Let's jump in:
- For many people, Rob Reiner's cameo on this week's "30 Rock" was as funny as he's been in years. Part of that is because the director of "This Is Spinal Tap," "The Princess Bride" and "When Harry Met Sally" has spent recent years directing swill like "North," "Rumor Has It" and "The Bucket List." But another part is because the majority of people didn't get the chance to see his charming coming-of-age comedy Flipped, which was dumped unceremoniously in theaters at the end of the summer. A he said/she said teenage romance about a young boy (Callan McAuliffe) and girl (Madeleine Carroll) who have a love/hate relationship in the early 1960s, "Flipped" is a gentle, kind-hearted love story that remembers more innocent times, when the biggest scandal was throwing out a neighbor's gift and the biggest tensions involved matters of the heart. It doesn't reinvent the genre, but by playing with perspective and telling the story from both protagonists' points of view, it feels fresher than it probably has any right to. Carroll is the refreshingly smart and energetic girl next door and steals the film and I also loved how the adults in the film--most notably John Mahoney as the boy's grandfather--showcase the role parents play in how their children develop their personalities and temperaments. It's a sweet, clean and funny movie, worth a look for those wanting something to put a smile on their face.
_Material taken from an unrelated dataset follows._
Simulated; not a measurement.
{"formula": "Hf4AlC2Bi", "space_group": "P-6m2", "property": "Bader charges", "method": {"name": "r²SCAN, with Bader's analysis of the density", "program": "our DFT code", "known_error": "In our tests on over 100 crystals, our DFT code's and VASP's mean charges of an element differed by 0.01 e in the median, and by about 0.3 e at most, in perchlorates, where our DFT code's match a calculation with all the electrons."}, "notes": ["Sites are numbered by element in the order of the structure's list, and are given only where an element's atoms differ by 0.05 e or more.", "A Bader charge is not an oxidation state: in a salt it's usually smaller, and in an alloy it also counts how the atoms share the space.", "Our own script averages the atoms' charges, and gives any maximum of the density on a bond between two like atoms of a non-metal or metalloid to those atoms.", "Electrons between the atoms, as in an electride, count as an atom's unless the density has a maximum there.", "The values leave out spin–orbit coupling."], "structure": {"cell": {"a": 3.342, "c": 14.312}, "sites": [["Hf", "2g", 0, 0, 0.3305], ["Hf", "2h", "1/3", "2/3", 0.1607], ["Al", "1a", 0, 0, 0], ["C", "2i", "2/3", "1/3", 0.2475], ["Bi", "1d", "1/3", "2/3", 0.5]], "relaxed_in": "r²SCAN", "starting_structure": "a calculated one from the Open Quantum Materials Database"}, "values": {"mean_charges_e": {"Hf": 1.59, "Al": -0.9, "C": -2.28, "Bi": -0.91}, "charges_of_unlike_sites_e": {"Hf1": 1.63, "Hf2": 1.56}, "mean_basin_volumes_Å3": {"Hf": 14.2, "Al": 24.8, "C": 14.3, "Bi": 28.4}}, "ground_state": {"method": "r²SCAN", "program": "our DFT code", "energy_above_hull_meV_per_atom": 50, "magnetic_order": "none"}, "run_times": {"this_property": ["Our DFT code, r²SCAN single point with Bader charges (8 atoms, 900 k-points): 46 s on 4 vCPUs (AMD EPYC)."]}}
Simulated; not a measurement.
{"formula": "Ac4RhO7", "space_group": "C2/m", "property": "relaxed structure and formation energy", "method": {"name": "r²SCAN", "program": "dft", "known_error": "On oxides and halides in our tests, it missed measured formation enthalpies by 0.07 eV per atom and volumes by 1% on average."}, "notes": ["A learned potential took the relaxation's first steps, and DFT finished it. No distortion of lower symmetry was looked for, except any that an order of spins or orbitals brings, so the crystal may be unstable against one.", "The values with spin–orbit coupling rest on a further run, with no atom moved and the spins started along c. All the others leave it out.", "The hull is built from a list of measured and predicted phases of these elements, in the same method. Most of those were relaxed by a learned potential and then loosely by DFT, which in a few left the potential's cell as it was.", "In our tests the cohesive energies of 22 transition metals missed by 0.4 eV per atom on average, and a compound carries its elements' errors in proportion.", "The states at the Fermi level are averaged over about 0.1 eV.", "A label such as Ac1 counts that element's sites, in the structure's order.", "The formation energy is relative to fcc Rh, fcc Ac and O₂ molecules.", "Our list of phases has no other structure of this formula, so none was compared.", "Actinium has no stable isotope, so this crystal is radioactive.", "Without a U, r²SCAN can turn an insulating oxide or halide with moments into a metal.", "The magnetic orders were compared without spin–orbit coupling, which is strong on Rh, and can change which is lowest.", "r²SCAN can give a metal moments that are too large, or that the real one lacks, and can choose the wrong order."], "caution": "Some of these results are doubtful; see the notes after them.", "values": {"formation_energy_eV_per_atom": -3.125, "energy_above_hull_meV_per_atom": 29, "cohesive_energy_eV_per_atom": 6.41, "band_gap_eV": 0.0, "states_at_fermi_level_per_eV_per_atom": 0.14, "unenhanced_sommerfeld_coefficient_mJ_per_K2_per_mol_of_atoms": 0.32, "density_g_per_cm3": 9.15, "volume_Å3_per_atom": 16.99, "magnetic_order": "ferromagnetic", "kind_of_order_is_decided_in_this_method": false, "net_moment_μB_per_formula_unit": 1.0, "formation_energy_with_spin_orbit_eV_per_atom": -3.122, "band_gap_with_spin_orbit_eV": 0.0, "states_at_fermi_level_with_spin_orbit_per_eV_per_atom": 0.15, "dimensions_of_bonding": 3, "is_polar": false, "nearest_neighbours_Å": {"Rh–O": 2.03, "Ac–O": 2.38}, "neighbours": {"Rh": "4 O (2 at 2.03 and 2 at 2.05 Å) and 4 Ac at 3.37 Å [RhO₄ square]", "Ac1": "7 O at 2.38 to 2.80 Å and 2 Rh at 3.37 Å [1 more O at 3.58 Å]", "Ac2": "8 O at 2.46 to 3.04 Å [AcO₈ cube]", "O1": "2 Rh at 2.03 Å (180° apart) and 4 Ac (2 at 2.68 and 2 at 3.04 Å)", "O2": "1 Rh at 2.05 Å and 5 Ac (1 at 2.70, 2 at 2.80 and 2 at 2.89 Å)", "O3": "4 Ac (1 at 2.38, 2 at 2.46 and 1 at 2.60 Å)", "O4": "4 Ac (2 at 2.42, 1 at 2.53 and 1 at 2.63 Å)"}, "shortest_distances_of_other_pairs_Å": {"Ac–Ac": 3.7}, "lowest_mixture_of_other_formulas": [{"formula": "Ac2O3", "space_group": "P-3m1", "share_of_atoms": 0.694, "formation_energy_eV_per_atom": -3.6, "structure_is_from": "the Materials Project"}, {"formula": "AcRhO3", "space_group": "Pnma", "share_of_atoms": 0.278, "formation_energy_eV_per_atom": -2.356, "structure_is_by_analogy": true}, {"formula": "Rh", "share_of_atoms": 0.028}], "energy_above_that_mixture_meV_per_atom": 29}, "structure": {"cell": {"a": 14.067, "b": 4.069, "c": 9.717, "beta": 132.85}, "sites": [["Rh", "2a", 0, 0, 0], ["Ac", "4i", 0.2531, 0, 0.8441], ["Ac", "4i", 0.4171, 0, 0.6179], ["O", "2b", 0, 0.5, 0], ["O", "4i", 0.0869, 0, 0.8954], ["O", "4i", 0.2068, 0, 0.5591], ["O", "4i", 0.3719, 0, 0.3073]], "relaxed_in": "r²SCAN", "before_relaxation": {"source": "a guess, made by putting other elements into another crystal's structure, and relaxing or resizing it with learned potentials", "space_group": "C2/m", "cell": {"a": 13.708, "b": 4.09, "c": 9.567, "beta": 132.53}, "sites": [["Rh", "2a", 0, 0, 0], ["Ac", "4i", 0.2552, 0, 0.8424], ["Ac", "4i", 0.4214, 0, 0.627], ["O", "2b", 0, 0.5, 0], ["O", "4i", 0.0899, 0, 0.8943], ["O", "4i", 0.201, 0, 0.5506], ["O", "4i", 0.3704, 0, 0.3085]]}}, "notes_on_the_results": {"notes": ["Another state ties with parallel spins, which are shown by convention.", "Through its 4 O, Rh shares edges with 8 Ac, and corners with 2 Rh (Rh–O–Rh 180°) and 2 Ac. Through its 7 O, Ac1 shares a face with 1 Ac, edges with 2 Rh and 9 Ac, and corners with 1 Rh and 3 Ac. Through its 8 O, Ac2 shares a face with 1 Ac, edges with 2 Rh and 10 Ac, and corners with 3 Ac.", "The relaxed crystal is itself among the listed phases, one built by analogy with a form of Ac₄CuO₇.", "The magnetic order is undecided, since the lowest states are too close to rank with confidence."]}, "run_times": {"relaxation_and_ground_state": ["The learned potential PET-MAD, first guess at the structure, which DFT may not use (12 atoms): 11 s on 4 vCPUs (Intel Xeon).", "r²SCAN single point, 2 runs (12 atoms): 43 s (160 k-points, light settings) and 56 s (48 k-points, spin-polarised) on 4 vCPUs (Intel Xeon).", "r²SCAN single point, 12 runs (spin-polarised): from 14 s (24 atoms, 80 k-points, light settings) to 16 min (48 atoms, 144 k-points) on 16 vCPUs, summing to 24 min.", "r²SCAN relaxation, 2 runs (spin-polarised): 3.4 min (48 atoms, 24 k-points, 7 steps) and 6.5 min (12 atoms, 192 k-points, 13 steps) on 16 vCPUs.", "r²SCAN single point with band energies, 3 runs (12 atoms, 576 k-points, spin-polarised): from 41 s (bands at 57 k-points) to 53 s (bands at 309 k-points) on 16 vCPUs (AMD EPYC), summing to 2.3 min.", "r²SCAN single point with density of states (12 atoms, 108 k-points, 864-point k-mesh for the density of states, spin-polarised): 67 s on 16 vCPUs (Intel Xeon).", "r²SCAN+SOC single point with density of states (12 atoms, 108 k-points, 864-point k-mesh for the density of states): 7.2 min on 16 vCPUs (Intel Xeon).", "Together these used 12 vCPU-hours."]}}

- It took more than twenty years, but Gordon Gekko is back in Wall Street: Money Never Sleeps. Oliver Stone revisits the world of corporate trading and professional greed with this timely drama, following a young broker (Shia LaBeouf) as he navigates the corporate world in the time just before the recent financial collapse. LaBeouf has his first truly grown-up role in the film, looking to exact financial vengeance on the trader (Josh Brolin) who ruined his mentor (an excellent as always Frank Langella). Michael Douglas is as winningly slimy as ever as Gekko, fresh out of prison and hoping to reconnect with his daughter (Carey Mulligan), who is engaged to LaBeouf's character. The masterstroke with Douglas here is that Stone keeps us in the dark for most of the movie as to whether Gekko has truly reformed or if he has ulterior motives. The director's anger over the recent financial disaster is palpable and, as always, Stone doesn't hide his rage. He throws a number of flashy effects at the screen and presents the film with all the subtlety of the sledgehammer...he all but has Brolin twirl a mustache to show how evil he is. Still, the film largely works because we're just as angry as Stone is and it's a bit invigorating to see Wall Street's greedy honchos get lambasted for our entertainment. It's not the great, slick drama that the 1988 original was, but it's great fun to revisit Gekko again. Stone missteps at the ending though, with his anger seemingly replaced by a defanged climax that throws up its hands and goes soft instead of jabbing us in the gut like Stone has promised all movie long.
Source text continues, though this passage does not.